US capitalism continues to dole out wealth for a few and austerity for the mass. Economic and social divisions helped bring on the crisis. Wage stagnation since the 1970s had enabled profits to boom, but it also provoked family debts and financial speculation that spiraled to the far side of sustainability. As the crisis deepened, rising unemployment turned wage stagnation into wage and job benefits declines. Home ownership for millions deteriorated into a mass of empty homes confronting stunned ex-homeowners. Economic and social divisions deepened and hardened. Now, in the next act of an accumulating social tragedy, the government's responses -- austerity -- drive yet another degree of separation between the 10% at the top (of the nation's corporate pyramid and of its income and wealth distributions) and everyone else.

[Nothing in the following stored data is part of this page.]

compound  space group  functional  average interband ε₂ between 800 and 2500 nm
Ca2Ir4GeP3  P-4m2, no. 115  ML-r²SCAN  34
Ag2MgAl2  C2/c, no. 15  ML-r²SCAN  42
Ti4PdSi4  C2/m, no. 12  ML-r²SCAN  37
La6N3SbS2  C2/m, no. 12  ML-r²SCAN  11
ScRh2Cr2  C2/m, no. 12  ML-r²SCAN  44
Ca2RhPtZn  Imm2  ML-r²SCAN  22
Ta2SbFe2  P21/m  ML-r²SCAN  36
LaZr6Fe7Pd8  P2/m, no. 10  ML-r²SCAN  42
Ca2ZnPd3Au4  P-4m2, no. 115  ML-r²SCAN  34
La6InBi  P4/mmm, no. 123  ML-r²SCAN  45
MnCoScAl  F-43m, no. 216  ML-r²SCAN  23
LaPdSn  P-62m  ML-r²SCAN  28
Ca5Pr4Zn6Si4  I4/mmm  ML-r²SCAN  25
Ba2AuSn3  Fmmm, no. 69  ML-r²SCAN  19
Sr18Ca2YAg16Sb3  Pmm2, no. 25  ML-r²SCAN  27
Sc5GeS4  Immm, no. 71  ML-r²SCAN  7
La2AgZn5  Cmcm, no. 63  ML-r²SCAN  52
CaY8Ga4  I4/mmm  ML-r²SCAN  37
LaCoCuSi2  I-4m2  ML-r²SCAN  23
Li6La2Ti4Pd7Pt  P-4m2, no. 115  ML-r²SCAN  42
Zr3Nb2Cr4InC5  P6_3/mmc, no. 194  ML-r²SCAN  37
HfAgSi  Pnma, no. 62  ML-r²SCAN  26
YPt2Si2  P4/nmm  ML-r²SCAN  24
ZnSiBiSb  R3m  ML-r²SCAN  8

{"formula": "TiZrCa11B4N24", "sg": "P2_1", "xc": "ML-r²SCAN", "ε_elec from r2SCAN": 4.88}
{"formula": "PdGaLaS4", "sg": "P2_1/c", "xc": "ML-HSE", "ε∞": 6.78}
Surrogate-model predictions for real and hypothetical materials.

ML-r²SCAN and r²SCAN+rVV10 run on C₈H₂₀NiO₈ in P1̄ finished: ε_inf = 2.49
ML-HSE06 run on Ba₃Y₄O₉ in Cm finished: ε_inf = 3.72
ML-HSE06, on the structure from r²SCAN run on Cu₂ZnO₃ in Cmc2₁ finished: HSE06 electronic dielectric constant = 4.86
ML-HSE06 run on Sm2Pt2O7 in P1 finished: ε_inf = 5.92
ML-r2SCAN run on Sr₃LuRhO₆ in R3̄c finished: ε_inf = 4.45
ML-r2SCAN run on Fr2KRbGeO4 in P21/m finished: high-frequency dielectric constant ε_∞ (r2SCAN) = 3.00
ML-HSE06 run on AgTaMoO₆ in R3 finished: ε_inf = 5.36
ML-r²SCAN+U and HSE06 run on BaFePuO₆ in P3̄1c finished: ε_inf = 4.53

Just like speculation in credit default swaps and "jumbo" mortgages for people without jumbo incomes, deepening economic divisions will prove unsustainable. Clearly Goldman Sachs, JP Morgan Chase, and the other financial giants either do not see or do not care about that deepening. In any case, they take no responsibility for producing or preventing or offsetting it.
Meanwhile, deprived of all but a few, weak organizations to articulate a clear, critical analysis of what is happening, the mass of US citizens watch, demoralized, and fume. Millions of former supporters turn away from a President as his promises of "hope and change" fade from memory or become objects of bitter humor. The space is cleared for the Tea Party to displace anger over deepening economic divisions as epitomized in big banks' pay packages onto politicians in general and Democrats in particular. Offering only another variant of austerity, the Republicans guarantee that they too take no responsibility to change the basic direction of this society's trajectory. Economic and social divisions will keep deepening.
The new governor of California announced last week that he proposed to cut about $1.5 billion from the largest and arguably the best state system of higher education in the country. Such a cut will further damage the quantity and quality of the skilled and hi-tech work force on which the nation's economic future depends. Governor Brown also proposed about $1 billion in cuts to the Medi-Cal program providing health care to hundreds of thousands of California's poorest residents. Now, remember Goldman Sachs' pay package mentioned above, plus the other big banks' comparable payouts. More than yet another glaring contribution to social division, the contrast illuminates the path to self-destructive social implosion.